Work required:
Every line of the data below should be written out word for word.

-------- Given material --------

"below_conduction_edge_in_hse06_ev": 1.0, "above_valence_edge_in_r2scan_ev": 4.36}], "vertical_levels": [{"from_charge": "+2", "to_charge": "+1", "above_valence_edge_in_hse06_ev": 3.41, "below_conduction_edge_in_hse06_ev": 2.54}, {"from_charge": "+1", "to_charge": "+2", "above_valence_edge_in_hse06_ev": -1.22, "below_conduction_edge_in_hse06_ev": 7.17, "notes_on_hse06": ["Here it lies within the valence band."]}, {"from_charge": "+1", "to_charge": "0", "above_valence_edge_in_hse06_ev": 3.07, "below_conduction_edge_in_hse06_ev": 2.88}, {"from_charge": "0", "to_charge": "+1", "above_valence_edge_in_hse06_ev": 0.75, "below_conduction_edge_in_hse06_ev": 5.2}, {"from_charge": "0", "to_charge": "−1", "above_valence_edge_in_hse06_ev": 5.7, "below_conduction_edge_in_hse06_ev": 0.25}, {"from_charge": "−1", "to_charge": "0", "above_valence_edge_in_hse06_ev": 3.18, "below_conduction_edge_in_hse06_ev": 2.77}, {"from_charge": "−1", "to_charge": "−2", "above_valence_edge_in_hse06_ev": 7.2, "below_conduction_edge_in_hse06_ev": -1.25, "notes_on_hse06": ["Here it lies within the conduction band."]}, {"from_charge": "−2", "to_charge": "−1", "above_valence_edge_in_hse06_ev": 2.72, "below_conduction_edge_in_hse06_ev": 3.23}], "u_by_charge_in_hse06_ev": {"−1": 0.49}, "states_in_hse06": [{"charge": "+2", "unpaired_electrons": 0, "carriers": "on or beside the defect", "lowest_of_the_charges_tried_at_fermi_levels": "below 0.51 eV", "formation_energy_in_r2scan_ev": 2.68, "correction_included_in_hse06_ev": 1.45, "bonds_of_the_added_C": "N at 1.15, Si at 1.89 Å", "other_minima": [{"uncorrected_energy_over_this_in_hse06_ev": 1.08, "unpaired_electrons": 2, "carriers": "some trapped elsewhere in the film"}], "unpaired_electrons_tried_in_either_method": [0, 2], "starts": {"HSE06": 2, "r²SCAN": 26}, "largest_force_ev_per_angstrom": 0.033, "relaxed_positions_of_atoms_that_moved_over_0.15_angstrom": {"N5": [0.46, 5.29, 2.95], "N7": [1.23, 5.17, 0.14], "N8": [6.36, 8.82, 4.18], "N9": [9.84, 4.96, 1.44], "N11": [2.02, 1.52, 2.5], "N12": [7.84, 10.26, 11.16], "N15": [8.45, 1.44, 7.71], "N18": [11.49, 2.12, 4.56], "N19": [7.96, 7.52, 2.86], "O23": [9.02, 9.31, 4.49], "O27": [0.69, 4.42, 5.51], "O28": [4.59, 1.75, 6.3], "O29": [4.88, 10.5, 5.7], "O37": [9.67, 3.96, 3.89], "O38": [0.8, 7.84, 0.27], "O39": [8.67, 1.76, 4.93], "O44": [6.03, 8.91, 1.34], "O45": [10.52, 8.76, 6.45], "O46": [6.19, 0.24, 3.6], 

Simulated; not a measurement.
{"formula": "YNi4Pt8", "space_group": "I4/mmm", "property": "electric field gradients and quadrupole couplings", "method": {"name": "r²SCAN", "program": "our DFT code", "known_error": "In our tests on 74 crystals, none a known magnet or with a U, 83 quadrupole couplings lay typically 10% from the measured ones, but small ones can be far off, and in four salts with nearly degenerate d orbitals Fe's Mössbauer splittings were mostly 1.6 to 3 times too large."}, "notes": ["The gradients are for atoms at rest. Vzz is the tensor's principal value of largest size. A coupling is the size of eQVzz/h, for the isotope's tabulated quadrupole moment Q (Stone, IAEA, INDC(NDS)-0833, 2021). A site's number counts its element's sites in the structure's order. The gradients are calculated with harder PAW data than usual, which can change the gradients at elements other than Pt by about a tenth.", "Spin–orbit coupling is left out, which can move the gradients at and beside Pt. In our tests it moved some heavy elements' by next to nothing, and Bi's in Bi₂Se₃ by over half.", "The gradient at Ni is less sure than the known error says. In our repeats of gradients over 0.3 × 10²¹ V/m² that passed our other checks, our DFT code's and VASP's sizes differed by over a quarter at 17 of 48 sites of Ni and 12 of 44 of Ir, against 4% of all others.", "The gradients are those of the magnetic state, whose order, uneven filling of the orbitals or slight distortion can give a site a gradient or an asymmetry that the structure's symmetry forbids. Where it makes a site's atoms differ, the largest is given. An NQR line leaves out the hyperfine field of that order, which would split it.", "The remaining notes are on the crystal's structure and ground state.", "r²SCAN can give a metal moments that are too large, or that the real one lacks, and can choose the wrong order."], "caution": "Some of these results are doubtful; see the notes after them.", "values": {"sites": {"Y": {"Vzz_1e21_V_per_m2": 1.71, "asymmetry": 0.0}, "Ni": {"Vzz_1e21_V_per_m2": -4.01, "asymmetry": 0.14, "isotope": "61Ni", "quadrupole_coupling_size_MHz": 15.7, "highest_NQR_line_MHz": 7.87}}}, "structure": {"cell": {"a": 8.755, "c": 5.057}, "sites": [["Y", "2a", 0, 0, 0], ["Ni", "8f", 0.25, 0.25, 0.25], ["Pt", "8i", 0.3407, 0, 0], ["Pt", "8j", 0.2793, 0.5, 0]], "relaxed_in": "r²SCAN", "starting_structure": "a calculated one from the Alexandria database"}, "ground_state": {"method": "r²SCAN", "program": "our DFT code", "energy_above_hull_meV_per_atom": 53, "magnetic_order": "ferromagnetic"}, "notes_on_the_results": {"notes": ["By Löwdin's projections, Pt1's d orbitals hold 9.06 electrons, and dxy + dx²−y² − (dxz + dyz)/2 − dz² is +0.10, with z along the axis of Vzz; Pt2's d orbitals hold 9.02 electrons, and dxy + dx²−y² − (dxz + dyz)/2 − dz² is −0.04, with z along the axis of Vzz. These counts move charge from anions to cations, so they compare only between sites with like neighbours, and to about 0.03 electron. A positive imbalance makes Vzz more positive, but uneven p orbitals, which aren't counted, often outweigh it.", "The gradient at Pt1 and Pt2 is what is left of large parts that cancel. In our repeats of gradients over 0.3 × 10²¹ V/m² that passed our other checks, our DFT code's and VASP's sizes differed by over a quarter at 3 of 36 sites of Pd and 12 of 55 of Pt.", "At Y and Ni, a coarser mesh of k-points may change the gradient by up to a quarter, or by 0.04 × 10²¹ V/m² where it is small.", "Where the asymmetry is near 1, Vzz's sign and axis say little."]}, "run_times": {"this_property": ["Our DFT code, r²SCAN single point with electric field gradients, 2 runs (13 atoms, spin-polarised, 800 eV cutoff): 99 s (500 k-points) and 2.5 min (1,215 k-points) on 16 vCPUs (AMD EPYC).", "Our DFT code, r²SCAN single point (13 atoms, 640 k-points, spin-polarised): 37 s on 16 vCPUs (AMD EPYC).", "Together these used 76 vCPU-minutes."]}}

--------

Expected answer:
"below_conduction_edge_in_hse06_ev": 1.0, "above_valence_edge_in_r2scan_ev": 4.36}], "vertical_levels": [{"from_charge": "+2", "to_charge": "+1", "above_valence_edge_in_hse06_ev": 3.41, "below_conduction_edge_in_hse06_ev": 2.54}, {"from_charge": "+1", "to_charge": "+2", "above_valence_edge_in_hse06_ev": -1.22, "below_conduction_edge_in_hse06_ev": 7.17, "notes_on_hse06": ["Here it lies within the valence band."]}, {"from_charge": "+1", "to_charge": "0", "above_valence_edge_in_hse06_ev": 3.07, "below_conduction_edge_in_hse06_ev": 2.88}, {"from_charge": "0", "to_charge": "+1", "above_valence_edge_in_hse06_ev": 0.75, "below_conduction_edge_in_hse06_ev": 5.2}, {"from_charge": "0", "to_charge": "−1", "above_valence_edge_in_hse06_ev": 5.7, "below_conduction_edge_in_hse06_ev": 0.25}, {"from_charge": "−1", "to_charge": "0", "above_valence_edge_in_hse06_ev": 3.18, "below_conduction_edge_in_hse06_ev": 2.77}, {"from_charge": "−1", "to_charge": "−2", "above_valence_edge_in_hse06_ev": 7.2, "below_conduction_edge_in_hse06_ev": -1.25, "notes_on_hse06": ["Here it lies within the conduction band."]}, {"from_charge": "−2", "to_charge": "−1", "above_valence_edge_in_hse06_ev": 2.72, "below_conduction_edge_in_hse06_ev": 3.23}], "u_by_charge_in_hse06_ev": {"−1": 0.49}, "states_in_hse06": [{"charge": "+2", "unpaired_electrons": 0, "carriers": "on or beside the defect", "lowest_of_the_charges_tried_at_fermi_levels": "below 0.51 eV", "formation_energy_in_r2scan_ev": 2.68, "correction_included_in_hse06_ev": 1.45, "bonds_of_the_added_C": "N at 1.15, Si at 1.89 Å", "other_minima": [{"uncorrected_energy_over_this_in_hse06_ev": 1.08, "unpaired_electrons": 2, "carriers": "some trapped elsewhere in the film"}], "unpaired_electrons_tried_in_either_method": [0, 2], "starts": {"HSE06": 2, "r²SCAN": 26}, "largest_force_ev_per_angstrom": 0.033, "relaxed_positions_of_atoms_that_moved_over_0.15_angstrom": {"N5": [0.46, 5.29, 2.95], "N7": [1.23, 5.17, 0.14], "N8": [6.36, 8.82, 4.18], "N9": [9.84, 4.96, 1.44], "N11": [2.02, 1.52, 2.5], "N12": [7.84, 10.26, 11.16], "N15": [8.45, 1.44, 7.71], "N18": [11.49, 2.12, 4.56], "N19": [7.96, 7.52, 2.86], "O23": [9.02, 9.31, 4.49], "O27": [0.69, 4.42, 5.51], "O28": [4.59, 1.75, 6.3], "O29": [4.88, 10.5, 5.7], "O37": [9.67, 3.96, 3.89], "O38": [0.8, 7.84, 0.27], "O39": [8.67, 1.76, 4.93], "O44": [6.03, 8.91, 1.34], "O45": [10.52, 8.76, 6.45], "O46": [6.19, 0.24, 3.6], 

Simulated; not a measurement.
{"formula": "YNi4Pt8", "space_group": "I4/mmm", "property": "electric field gradients and quadrupole couplings", "method": {"name": "r²SCAN", "program": "our DFT code", "known_error": "In our tests on 74 crystals, none a known magnet or with a U, 83 quadrupole couplings lay typically 10% from the measured ones, but small ones can be far off, and in four salts with nearly degenerate d orbitals Fe's Mössbauer splittings were mostly 1.6 to 3 times too large."}, "notes": ["The gradients are for atoms at rest. Vzz is the tensor's principal value of largest size. A coupling is the size of eQVzz/h, for the isotope's tabulated quadrupole moment Q (Stone, IAEA, INDC(NDS)-0833, 2021). A site's number counts its element's sites in the structure's order. The gradients are calculated with harder PAW data than usual, which can change the gradients at elements other than Pt by about a tenth.", "Spin–orbit coupling is left out, which can move the gradients at and beside Pt. In our tests it moved some heavy elements' by next to nothing, and Bi's in Bi₂Se₃ by over half.", "The gradient at Ni is less sure than the known error says. In our repeats of gradients over 0.3 × 10²¹ V/m² that passed our other checks, our DFT code's and VASP's sizes differed by over a quarter at 17 of 48 sites of Ni and 12 of 44 of Ir, against 4% of all others.", "The gradients are those of the magnetic state, whose order, uneven filling of the orbitals or slight distortion can give a site a gradient or an asymmetry that the structure's symmetry forbids. Where it makes a site's atoms differ, the largest is given. An NQR line leaves out the hyperfine field of that order, which would split it.", "The remaining notes are on the crystal's structure and ground state.", "r²SCAN can give a metal moments that are too large, or that the real one lacks, and can choose the wrong order."], "caution": "Some of these results are doubtful; see the notes after them.", "values": {"sites": {"Y": {"Vzz_1e21_V_per_m2": 1.71, "asymmetry": 0.0}, "Ni": {"Vzz_1e21_V_per_m2": -4.01, "asymmetry": 0.14, "isotope": "61Ni", "quadrupole_coupling_size_MHz": 15.7, "highest_NQR_line_MHz": 7.87}}}, "structure": {"cell": {"a": 8.755, "c": 5.057}, "sites": [["Y", "2a", 0, 0, 0], ["Ni", "8f", 0.25, 0.25, 0.25], ["Pt", "8i", 0.3407, 0, 0], ["Pt", "8j", 0.2793, 0.5, 0]], "relaxed_in": "r²SCAN", "starting_structure": "a calculated one from the Alexandria database"}, "ground_state": {"method": "r²SCAN", "program": "our DFT code", "energy_above_hull_meV_per_atom": 53, "magnetic_order": "ferromagnetic"}, "notes_on_the_results": {"notes": ["By Löwdin's projections, Pt1's d orbitals hold 9.06 electrons, and dxy + dx²−y² − (dxz + dyz)/2 − dz² is +0.10, with z along the axis of Vzz; Pt2's d orbitals hold 9.02 electrons, and dxy + dx²−y² − (dxz + dyz)/2 − dz² is −0.04, with z along the axis of Vzz. These counts move charge from anions to cations, so they compare only between sites with like neighbours, and to about 0.03 electron. A positive imbalance makes Vzz more positive, but uneven p orbitals, which aren't counted, often outweigh it.", "The gradient at Pt1 and Pt2 is what is left of large parts that cancel. In our repeats of gradients over 0.3 × 10²¹ V/m² that passed our other checks, our DFT code's and VASP's sizes differed by over a quarter at 3 of 36 sites of Pd and 12 of 55 of Pt.", "At Y and Ni, a coarser mesh of k-points may change the gradient by up to a quarter, or by 0.04 × 10²¹ V/m² where it is small.", "Where the asymmetry is near 1, Vzz's sign and axis say little."]}, "run_times": {"this_property": ["Our DFT code, r²SCAN single point with electric field gradients, 2 runs (13 atoms, spin-polarised, 800 eV cutoff): 99 s (500 k-points) and 2.5 min (1,215 k-points) on 16 vCPUs (AMD EPYC).", "Our DFT code, r²SCAN single point (13 atoms, 640 k-points, spin-polarised): 37 s on 16 vCPUs (AMD EPYC).", "Together these used 76 vCPU-minutes."]}}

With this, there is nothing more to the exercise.